# Work instruction
From the text on Da'as below, explain in one to three sentences why new ba'alei Teshuvah sometimes flick a light switch on Shabbos even though they know it is wrong.

# Text block
--*--

The Chofetz Chayim put it this way: In every sin, there is a touch of apikorsus. The Gemorah puts it differently:
In the West (EY), when someone buys or does something people ask him, "Did you gain da'as with that purchase? If not, then why did you bother buying/doing it?"
The thing missing is
not Information, but something more subtle and precious. You ask, "If knowledge of H'shem and gehenim etc.. isn't at all able to get you to stop - what could?". Well, there is obviously such a thing as
knowledge without any Da'as. Da'as is awareness - the kind of awareness you and I have that makes us draw back our hand from a person swinging a stick at it so we don't get hit. We do not figure out we need to do it - we simply are innately aware that it is the right thing to do right then. It's not a moral issue, not an intellectual one, and certainly not a religious one. Da'as is also why frum Jews do not mindlessly flick a light switch on or off on Shabbos. New ba'alei Teshuvah (as all of us who were once that will attest) know it is wrong to flick off the switch on Shabbos and even deeply desire not to flick it on or off - but they do flick it sometimes (Arrgh!!) and it is an early struggle they all have. Not a struggle to 'be good', but just not to forget and run on autopilot - a struggle for mindfulness, awareness, Da'as. The simple, inner awareness that it is Shabbos is not tangible and does not prove that 'we are good'. But it's so precious...

--*--

# Listed records
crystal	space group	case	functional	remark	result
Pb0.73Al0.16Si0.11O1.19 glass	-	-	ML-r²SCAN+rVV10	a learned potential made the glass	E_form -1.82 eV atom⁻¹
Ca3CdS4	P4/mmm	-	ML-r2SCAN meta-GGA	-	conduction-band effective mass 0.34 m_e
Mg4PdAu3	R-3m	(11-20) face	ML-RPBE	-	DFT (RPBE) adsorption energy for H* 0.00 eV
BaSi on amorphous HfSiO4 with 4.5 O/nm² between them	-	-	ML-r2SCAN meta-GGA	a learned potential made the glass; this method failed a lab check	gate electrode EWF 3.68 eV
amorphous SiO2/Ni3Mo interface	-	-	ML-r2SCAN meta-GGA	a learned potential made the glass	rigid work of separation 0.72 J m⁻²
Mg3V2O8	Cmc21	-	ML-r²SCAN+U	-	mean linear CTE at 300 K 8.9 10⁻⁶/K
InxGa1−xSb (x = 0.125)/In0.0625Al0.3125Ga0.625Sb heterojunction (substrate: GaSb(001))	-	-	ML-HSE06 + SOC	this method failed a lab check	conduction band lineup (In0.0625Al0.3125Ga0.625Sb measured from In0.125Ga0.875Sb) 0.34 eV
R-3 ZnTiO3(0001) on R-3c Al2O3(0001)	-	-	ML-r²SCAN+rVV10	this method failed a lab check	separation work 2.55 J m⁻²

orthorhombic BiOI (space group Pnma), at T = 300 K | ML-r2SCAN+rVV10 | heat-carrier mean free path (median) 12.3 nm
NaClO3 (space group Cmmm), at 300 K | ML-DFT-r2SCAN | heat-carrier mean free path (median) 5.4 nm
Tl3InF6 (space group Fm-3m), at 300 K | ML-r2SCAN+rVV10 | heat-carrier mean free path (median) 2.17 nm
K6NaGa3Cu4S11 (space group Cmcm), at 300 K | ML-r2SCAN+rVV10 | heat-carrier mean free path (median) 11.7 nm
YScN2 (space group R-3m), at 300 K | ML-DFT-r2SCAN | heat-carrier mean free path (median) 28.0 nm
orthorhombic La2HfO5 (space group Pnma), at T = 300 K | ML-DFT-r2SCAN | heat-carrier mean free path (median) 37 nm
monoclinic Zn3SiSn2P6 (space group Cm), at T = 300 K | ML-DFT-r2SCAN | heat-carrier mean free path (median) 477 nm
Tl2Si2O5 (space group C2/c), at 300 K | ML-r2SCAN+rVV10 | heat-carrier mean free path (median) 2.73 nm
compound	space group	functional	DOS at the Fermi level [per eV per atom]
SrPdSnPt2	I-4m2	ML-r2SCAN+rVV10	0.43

--*--

# Exercise result
They know it is wrong and deeply desire not to do it, but they forget and run on autopilot. Their struggle is not to "be good" but for mindfulness and awareness, which the text calls Da'as: the simple inner awareness that it is Shabbos.